Looking for a WebRTC course to dig deeper and build a solid architecture for your product?
I’ll try to give the explanation of how WebRTC works in a few different angles here. Together, they should create a pretty good picture of what’s going on.
WebRTC Basic Concept
Here’s the first thing I usually say about WebRTC:
WebRTC is the means to drive real time communications (voice, video and arbitrary data) directly inside a web browser. No need for any plugin or download to do that.
Somehow, that’s not saying much.
So let’s start with what makes WebRTC truly unique from a browser perspective.
If up until now, when you thought of a web application you were thinking client and server –
You have the browser as a client. It connects to the server to ask for stuff. Lets call these things requests. And the server obliged by sending responses. We’ve grown beyond that using WebSockets, but it still is rather the same. If I want to send a message to a friend who is looking at his own browser just now, the message needs to go to the server and from there to my friend. Much like the post office works.
WebRTC is where browsers and HTML diverges from this paradigm:
While we still need to somehow signal from one browser to the other so we will be able to locate each other, once that signaling is over, we can send them messages directly between the two browsers – without the web server ever touching the messages.

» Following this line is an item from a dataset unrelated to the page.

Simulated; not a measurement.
{"formula": "RhPd2Bi4", "space_group": "C2/m", "property": "relaxed structure and formation energy", "method": {"name": "r²SCAN", "program": "dft", "known_error": "On compounds other than oxides and halides in our tests, it missed measured formation enthalpies by 0.06 eV per atom and volumes by 1.6% on average. Its competing phases and elements may have used any of our builds. Put on one zero, their energies agreed within 0.13 meV per atom in nine of ten, but about one magnetic run in fifty ended in another state."}, "notes": ["A learned potential took the relaxation's first steps, and DFT finished it. No distortion of lower symmetry was looked for, except any that an order of spins or orbitals brings, so the crystal may be unstable against one.", "The values with spin–orbit coupling rest on a further run, with no atom moved. All the others leave it out. In our tests on four compounds of Pb, formation energies lay 0.12 eV per atom below measured enthalpies on average without the coupling, and 0.03 below with it.", "The hull is built from a list of measured and predicted phases of these elements, in the same method. Most of those were relaxed by a learned potential and then loosely by DFT, which in a few left the potential's cell as it was.", "In our tests the cohesive energies of 22 transition metals missed by 0.4 eV per atom on average, and a compound carries its elements' errors in proportion.", "Without spin–orbit coupling, which lowers free atoms of Tl, Pb, Bi and Po, the cohesive energy is too high.", "The states at the Fermi level are averaged over about 0.1 eV.", "A label such as Bi1 counts that element's sites, in the structure's order.", "The formation energy is relative to fcc Rh, fcc Pd (ferromagnetic in r²SCAN, unlike the real metal; the moments lower that metal by about 10 meV per Pd atom) and rhombohedral Bi.", "Our list of phases has no other structure of this formula, so none was compared."], "structure": {"cell": {"a": 13.301, "b": 4.155, "c": 7.041, "beta": 120.41}, "sites": [["Rh", "2a", 0, 0, 0], ["Pd", "4i", 0.2556, 0, 0.2726], ["Bi", "4i", 0.113, 0, 0.4559], ["Bi", "4i", 0.3748, 0, 0.0365]], "relaxed_in": "r²SCAN", "before_relaxation": {"source": "a calculated one from the Alexandria database", "space_group": "C2/m", "cell": {"a": 13.424, "b": 4.184, "c": 7.083, "beta": 120.45}, "sites": [["Rh", "2a", 0, 0, 0], ["Pd", "4i", 0.2546, 0, 0.2736], ["Bi", "4i", 0.1116, 0, 0.4566], ["Bi", "4i", 0.3745, 0, 0.0374]]}}, "values": {"formation_energy_eV_per_atom": -0.23, "energy_above_hull_meV_per_atom": 35, "cohesive_energy_eV_per_atom": 3.48, "band_gap_eV": 0.0, "states_at_fermi_level_per_eV_per_atom": 0.45, "unenhanced_sommerfeld_coefficient_mJ_per_K2_per_mol_of_atoms": 1.05, "density_g_per_cm3": 11.4, "volume_Å3_per_atom": 23.97, "magnetic_order": "none", "formation_energy_with_spin_orbit_eV_per_atom": -0.173, "band_gap_with_spin_orbit_eV": 0.0, "states_at_fermi_level_with_spin_orbit_per_eV_per_atom": 0.47, "dimensions_of_bonding": 3, "is_polar": false, "nearest_neighbours_Å": {"Rh–Bi": 2.75, "Pd–Bi": 2.76}, "neighbours": {"Rh": "6 Bi (4 at 2.75 and 2 at 2.77 Å) and 2 Pd at 2.94 Å", "Pd": "6 Bi at 2.76 to 2.87 Å and 1 Rh at 2.94 Å", "Bi1": "3 Pd (2 at 2.76 and 1 at 2.78 Å), 1 Rh at 2.77 Å and 1 Bi at 3.36 Å", "Bi2": "2 Rh at 2.75 Å and 3 Pd (1 at 2.82 and 2 at 2.87 Å)"}, "shortest_distances_of_other_pairs_Å": {"Pd–Pd": 3.88}, "lowest_mixture_of_other_formulas": [{"formula": "PdBi", "space_group": "P6_3/mmc", "share_of_atoms": 0.571, "formation_energy_eV_per_atom": -0.298, "structure_is_from": "the Materials Project"}, {"formula": "RhBi2", "space_group": "P2_1/c", "share_of_atoms": 0.429, "formation_energy_eV_per_atom": -0.22, "structure_is_from": "the Materials Project"}], "energy_above_that_mixture_meV_per_atom": 35}, "notes_on_the_results": {"notes": ["No lower state came from starting with parallel or opposed spins."]}, "run_times": {"relaxation_and_ground_state": ["The learned potential PET-MAD, first guess at the structure, which DFT may not use (7 atoms): 11 s on 4 vCPUs (AMD EPYC).", "r²SCAN single point, 9 runs (7 atoms): from 9 s (60 k-points, spin-polarised) to 18 s (200 k-points, spin-polarised, light settings) on 4 vCPUs (AMD EPYC), summing to 2.0 min.", "r²SCAN single point, 5 runs: from 11 s (7 atoms, 560 k-points) to 27 s (14 atoms, 144 k-points, spin-polarised, light settings) on 16 vCPUs (AMD EPYC), summing to 88 s.", "r²SCAN relaxation, 2 runs (7 atoms): 15 s (240 k-points, 6 steps) and 17 s (560 k-points, 4 steps) on 16 vCPUs (AMD EPYC).", "r²SCAN single point with band energies (7 atoms, 288 k-points, bands at 372 k-points): 21 s on 16 vCPUs (AMD EPYC).", "r²SCAN single point with density of states (7 atoms, 135 k-points, 1,080-point k-mesh for the density of states): 11 s on 16 vCPUs (AMD EPYC).", "r²SCAN+SOC single point with density of states (7 atoms, 135 k-points, 1,080-point k-mesh for the density of states): 29 s on 16 vCPUs (AMD EPYC).", "Together these used 57 vCPU-minutes."]}}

Magic.
This is why many refer to WebRTC as a peer-to-peer technology. Or P2P in short. Because browsers can communicate directly.
Separation of Signaling and Media
When loading web pages, we are now used to the fact that the browser goes fetching a 100 different resources just to render a web page. These resources can come from various different servers – the host of the page, a CDN holding static files and a few third party sites. That said, this will mostly boil down to three types of files:
- HTML and CSS, which makeup the main content of the site and its style
- JS, which is usually there to run the interactive part of the website
- Image files and other similar resources
It ends up being a mixture of static stuff and a bit of code to hold it all together.
WebRTC is… different.
It requires two types of interactions that go over the network. Signaling and media.
Signaling takes place over an HTTPS connection or a websocket. It is implemented via JS code. What you do in signaling is decide how the users are going to find each other and start a conversation.
One important thing about signaling – it isn’t part of WebRTC itself. The developer is left to decide how to pass the information needed to create a WebRTC session. WebRTC will generate the bits of information it needs to send and process such bits of information that gets received but it won’t really do anything over the network about them. These bits of information are packed into SDP messages by WebRTC today.
Media takes a different route than signaling over the network and behaves very differently. This is true for the browser, the network AND the servers you need to make it work.
Audio and Video
Audio and video is the main thing you’ll notice with WebRTC. It is also what gets showcased in almost all demos and examples of WebRTC.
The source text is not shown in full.